- [WORK TASK]:
Using the text "Now It Can Be Told", answer these questions.
1. The heritage that should be "cut out of the hearts of peoples" is a heritage of which two things?
2. On which front did the events in the writer's daily narratives take place?
3. Whose role does the writer say was "My duty, then"?

- [TEXT SECTION]:
Now It Can Be Told
In this book I have written about some aspects of the war which, I believe, the world must know and remember, not only as a memorial of men's courage in tragic years, but as a warning of what will happen again—surely—if a heritage of evil and of folly is not cut out of the hearts of peoples. Here it is the reality of modern warfare not only as it appears to British soldiers, of whom I can tell, but to soldiers on all the fronts where conditions were the same.
What I have written here does not cancel, nor alter, nor deny anything in my daily narratives of events on the western front as they are now published in book form. They stand, I may claim sincerely and humbly, as a truthful, accurate, and tragic record of the battles in France and Belgium during the years of war, broadly pictured out as far as I could see and know. My duty, then, was that of a chronicler, not arguing why things should have happened so nor giving reasons why they should not happen so, but describing faithfully many of the things I saw, and narrating the facts as I found them, as far as the censorship would allow. After early, hostile days it allowed nearly all but criticism, protest, and of the figures of loss.

- [PROVIDED MATERIAL]:
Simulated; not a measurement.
{"formula": "Pd6Au5Sn", "space_group": "Immm", "property": "optical response and colour of a metal", "method": {"name": "r²SCAN", "program": "dft", "known_error": "In our tests on 21 metals, its reflectance near 633 nm missed the measured one by 4 percentage points in the median, but by 19 to 28 in copper, TiN and AuAl₂, and in an earlier test by 38 in VN."}, "notes": ["The spectrum is that of independent particles, without local fields or spin–orbit coupling. The free electrons' damping isn't calculated, but taken as 0.1 eV. The transitions between bands are smeared by 0.1 eV, and their lifetimes, which would smooth peaks and dips, are left out.", "A reflectance is a flat surface's at normal incidence, and the colour is that of its mirror reflection in daylight. They and ε are means over polarisations. The film is free-standing and has that mean ε, and the sunlight is AM1.5G. The sphere is far smaller than the wavelength, and a value for a range is a mean over photon energy.", "r²SCAN puts the filled d bands of Au too high, so any transitions from them begin too low, in a true metal by some tenths of an eV.", "The lowest plasmon is taken as the first energy at which ε₁ rises through zero with an ε₂ under 2, or under 5 if that zero is sharp."], "values": {"unscreened_plasma_energy_of_free_electrons_eV": 5.55, "least_unscreened_plasma_energy_over_polarisations_eV": 5.26, "polarisation_of_plasmon_and_onset": "along b", "lowest_plasmon_eV": null, "interband_onset_eV": null, "reflectance_percent": {"450 nm": 53, "550 nm": 60, "633 nm": 63, "650 nm": 64}, "permittivity_at_633_nm": {"ε1": -9.0, "ε2": 17}, "interband_ε2": {"0.5 eV": 49, "0.75 eV": 27, "1 eV": 29, "1.25 eV": 28, "1.5 eV": 26, "2 eV": 16, "3 eV": 9.2, "5 eV": 5.5}, "plasmonic_quality_−ε1/ε2_at_633_nm": 0.53, "colour_CIELAB": {"L*": 82, "a*": 0, "b*": 6, "C*": 6}, "sunlight_absorbed_by_an_opaque_piece_percent": 35, "daylight_through_a_10_nm_film_percent": 28, "width_of_hyperbolic_range_eV": 0.0, "absorption_of_a_small_sphere_in_water_um2_per_um3": {"400 to 700 nm": 21, "700 to 1350 nm": 4.7}, "mean_interband_ε2_from_800_to_2500_nm": 29}, "structure": {"cell": {"a": 4.285, "b": 7.219, "c": 12.727}, "sites": [["Pd", "4g", 0, 0.2649, 0], ["Pd", "8l", 0, 0.2422, 0.3378], ["Au", "2b", 0, 0.5, 0.5], ["Au", "4i", 0, 0, 0.163], ["Au", "4j", 0.5, 0, 0.3225], ["Sn", "2c", 0.5, 0.5, 0]], "relaxed_in": "r²SCAN", "starting_structure": "a calculated one from the Alexandria database"}, "ground_state": {"method": "r²SCAN", "program": "dft", "energy_above_hull_meV_per_atom": 5, "magnetic_order": "none"}, "notes_on_the_results": {"notes": ["The free electrons' plasma energy is 5.55 eV (5.3 along a, 6.1 along b and 5.3 along c). The plasmon is given for light polarised along b, where the crystal conducts best. That polarisation's ε₁ first rises through zero at 5.12 eV, but with an ε₂ of 5.2 that is too damped to count as a plasmon. That polarisation has no plasmon up to 24 eV.", "For light polarised along b, the ε₂ of the transitions between bands is already over 1 at 0.3 eV, the lowest energy that is looked at, so no onset is given.", "At 633 nm, depending on the polarisation, it reflects 64% along a, 62% along b and 64% along c, a contrast of 2 points.", "The absorption of a small sphere of it in water has no strong, clear peak between 0.5 and 5 eV, but rises to 68 μm² per μm³ by 5 eV. The sphere's plasmon needs ε₁ near −3.5 and a small ε₂.", "From 6.28 eV to 8 eV, the highest that is looked at, ε₁ is negative for one polarisation and positive for another, and that is the widest of several such stretches. But to count as hyperbolic it has to be larger in size than ε₂ in both, and no such range is 0.05 eV wide. Within that stretch it comes nearest at 6.72 eV, where ε is −0.09 + 4.9i along a, 0.24 + 4.8i along b and −0.25 + 4.9i along c."]}, "run_times": {"this_property": ["r²SCAN single point with independent-particle optics (12 atoms, 288 k-points, 144-point k-mesh for the optics, 199 bands, k·p interpolation between the k-points): 4.1 min on 4 vCPUs (Intel Xeon)."]}}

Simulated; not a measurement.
{"formula": "TlBa2InO5", "space_group": "Ima2", "property": "refractive index and optical absorption", "method": {"name": "r²SCAN by independent particles, moved to HSE06's gap, without excitons, local fields, phonons or spin–orbit coupling", "program": "dft", "known_error": "In our tests on 54 crystals with direct gaps over 1.2 eV, it missed the refractive index measured below the gap by 3% on average, while Abbe numbers were about a quarter too high, and absorption near the edge was often only half the measured."}, "notes": ["The onsets share the error of HSE06's gap. In our tests on 31 oxides and halides of Zn, Cd, Ga, In, Ge, Sn or Sb, HSE06's gap was nearly always narrower than the measured one, by 0.55 eV on average.", "The remaining notes are on the crystal's structure and ground state.", "The gap of an oxide of Zn, Cd, In or tetravalent Sn in r²SCAN is often half the real one."], "caution": "Some of these results are doubtful; see the notes after them.", "structure": {"cell": {"a": 17.217, "b": 6.062, "c": 5.967}, "sites": [["Tl", "4b", 0.25, 0.0491, 0], ["Ba", "8c", 0.1082, 0.5097, 0.0247], ["In", "4a", 0, 0, 0.0276], ["O", "4b", 0.25, 0.1077, 0.6305], ["O", "8c", 0.006, 0.2467, 0.7746], ["O", "8c", 0.1329, 0.5434, 0.5468]], "relaxed_in": "r²SCAN", "starting_structure": "a guess, made by putting other elements into another crystal's structure, and relaxing or resizing it with learned potentials"}, "values": {"refractive_index_at_long_wavelengths": 2.13, "electronic_permittivity": 4.53, "refractive_index_at_589_nm": 2.33, "refractive_index_at_589_nm_by_polarisation": {"along a": 2.51, "along b": 2.24, "along c": 2.22}, "birefringence_at_long_wavelengths": 0.226, "birefringence_at_589_nm": 0.297, "abbe_number": null, "onset_of_direct_absorption_at_1_per_μm_eV": 2.29, "onset_above_band_gap_eV": 0.87, "onset_of_direct_absorption_at_10_per_μm_eV": 2.89, "direct_absorption_at_589_nm_per_μm": 0.012, "efficiency_of_an_ideal_solar_cell_0.5_μm_thick_by_direct_absorption_percent": 9.4}, "ground_state": {"method": "r²SCAN", "program": "dft", "energy_above_hull_meV_per_atom": 0, "magnetic_order": "none"}, "notes_on_the_results": {"notes": ["Every transition is moved up by 0.74 eV, which makes the least direct gap 1.42 eV, as in HSE06. That is also its band gap.", "The transition across r²SCAN's least direct gap, at Γ, is forbidden or nearly so: its Kane energy 2|p|²/m is under 0.01 eV. The first transition at that point whose mean Kane energy is 1 eV or more lies 0.85 eV higher.", "Direct absorption that is under 1 per μm, but can still matter in a thick piece, begins at the least direct gap of 1.42 eV.", "Some polarisation reaches 1 per μm at 2.25 eV, and at 2.35 eV all of them do, a spread of 0.10 eV. By axis, it is first reached at 2.35 eV along a, 2.25 eV along b and 2.29 eV along c.", "Up to 8 eV, the mean ε₂, smoothed by 0.1 eV, has peaks of 2.8 at 4.3 eV and 2.3 at 5.2 eV.", "Light of 589 nm lies above the direct gap, so the index there is the real part of a complex one, which we haven't tested and which can change fast with the wavelength. The mean index rises by 0.1820 from 656 to 486 nm, for an Abbe number of 7.3, which doesn't count, since the crystal absorbs at or near those wavelengths.", "Sunlight (AM1.5G) offers 32.2 mA/cm² above the band gap of 1.42 eV, of which a film 500 nm thick on a mirror, with no reflection at its front, absorbs 9.4. With only the radiative loss of a perfect absorber with that gap, a film's efficiency would be 9.4%. That is as uncertain as the absorption near the edge.", "The shift exceeds the gap that it corrects, so the strength of the absorption near the edge is uncertain. If p, d or f levels of Tl form a band edge, spin–orbit coupling mixes them, which can brighten a weak or forbidden transition, though not one that parity forbids, and can shrink the spread between polarisations."]}, "run_times": {"this_property": ["HSE06 single point (18 atoms, 64 k-points): 19 s on 16 vCPUs (AMD EPYC).", "r²SCAN single point with independent-particle optics (18 atoms, 120 k-points, 60-point k-mesh for the optics, 159 bands, k·p interpolation between the k-points): 1.8 min on 4 vCPUs (Intel Xeon).", "r²SCAN single point with independent-particle optics (18 atoms, 120 k-points, 1 k-point for the optics, 45 empty bands): 49 s on 4 vCPUs (Intel Xeon).", "Together these used 15 vCPU-minutes."]}}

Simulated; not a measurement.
{"formula": "GdBiCu2O2S2", "space_group": "P4mm", "property": "electric field gradients and quadrupole couplings", "method": {"name": "r²SCAN", "program": "dft", "known_error": "In our tests on 74 crystals, none a known magnet or with a U, 83 quadrupole couplings lay typically 10% from the measured ones, but small ones can be far off, and in four salts with nearly degenerate d orbitals Fe's Mössbauer splittings were mostly 1.6 to 3 times too large."}, "notes": ["The gradients are for atoms at rest. Vzz is the tensor's principal value of largest size. A coupling is the size of eQVzz/h, for the isotope's tabulated quadrupole moment Q (Stone, IAEA, INDC(NDS)-0833, 2021, and for Bi arXiv:2503.19488). A site's number counts its element's sites in the structure's order. The gradients are calculated with harder PAW data than usual, which can change the gradients at elements other than Bi by about a tenth.", "Spin–orbit coupling is left out, which can move the gradients at and beside Gd and Bi. In our tests it moved some heavy elements' by next to nothing, and Bi's in Bi₂Se₃ by over half.", "The gradient at Gd is less sure than the known error says: in our tests on three metals, Gd's was 0.4 to 1.6 times the measured one.", "The gradients are those of the magnetic state, whose order, uneven filling of the orbitals or slight distortion can give a site a gradient or an asymmetry that the structure's symmetry forbids. Where it makes a site's atoms differ, the largest is given. An NQR line leaves out the hyperfine field of that order, which would split it.", "The remaining notes are on the crystal's structure and ground state.", "r²SCAN binds monovalent Cu in oxides too weakly against divalent Cu and the metal, by about 0.1 eV for each Cu atom in our test against measurement. So it makes Cu₂O unstable against CuO and Cu, though the real one is stable.", "With spin–orbit coupling a gap in r²SCAN is usually too narrow, so it needn't be nearer the real one than the gap without.", "r²SCAN can choose the wrong magnetic order, or give one to a crystal that really has none."], "values": {"sites": {"Gd": {"Vzz_1e21_V_per_m2": 7.08, "asymmetry": 0.0, "isotope": "155Gd", "quadrupole_coupling_size_MHz": 218, "highest_NQR_line_MHz": 109}, "Bi": {"Vzz_1e21_V_per_m2": -17.1, "asymmetry": 0.0, "Vzz_axis": "along c", "isotope": "209Bi", "quadrupole_coupling_size_MHz": 174, "highest_NQR_line_MHz": 29.1}, "Cu": {"Vzz_1e21_V_per_m2": -1.22, "asymmetry": 0.67, "isotope": "63Cu", "quadrupole_coupling_size_MHz": 6.47, "highest_NQR_line_MHz": 3.47}, "O": {"Vzz_1e21_V_per_m2": -4.54, "asymmetry": 0.62, "isotope": "17O", "quadrupole_coupling_size_MHz": 2.81, "highest_NQR_line_MHz": 0.791}, "S1": {"Vzz_1e21_V_per_m2": 0.75, "asymmetry": 0.0, "isotope": "33S", "quadrupole_coupling_size_MHz": 1.26, "highest_NQR_line_MHz": 0.63}, "S2": {"Vzz_1e21_V_per_m2": -0.8, "asymmetry": 0.0, "isotope": "33S", "quadrupole_coupling_size_MHz": 1.35, "highest_NQR_line_MHz": 0.675}}}, "structure": {"cell": {"a": 3.844, "c": 8.521}, "sites": [["Gd", "1a", 0, 0, 0], ["Bi", "1b", 0.5, 0.5, 0.2894], ["Cu", "2c", 0.5, 0, 0.6583], ["O", "2c", 0.5, 0, 0.1475], ["S", "1a", 0, 0, 0.4978], ["S", "1b", 0.5, 0.5, 0.8322]], "relaxed_in": "r²SCAN", "starting_structure": "a calculated one from the Open Quantum Materials Database"}, "ground_state": {"method": "r²SCAN", "program": "dft", "energy_above_hull_meV_per_atom": 4, "magnetic_order": "antiferromagnetic"}, "notes_on_the_results": {"notes": ["By Löwdin's projections, Bi's p orbital along the axis of Vzz holds 0.64 electrons, and the two across it 0.56 each on average. These counts move charge from anions to cations, so they compare only between sites with like neighbours, and to about 0.03 electron. In our tests an imbalance of under 0.2 electron followed the gradient poorly.", "The remaining notes are on the crystal's structure and ground state.", "At its size, the gap in r²SCAN is typically 20 to 40% too narrow, by our tests, and can be under half the real one."]}, "run_times": {"this_property": ["r²SCAN single point with electric field gradients (16 atoms, 150 k-points, spin-polarised, 800 eV cutoff): 7.6 min on 4 vCPUs (Intel Xeon).", "r²SCAN single point (16 atoms, 150 k-points, spin-polarised): 3.2 min on 4 vCPUs (Intel Xeon).", "Together these used 43 vCPU-minutes."]}}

- [REPLY TO THE EXERCISE]:
1. Evil and folly.
2. The western front.
3. That of a chronicler.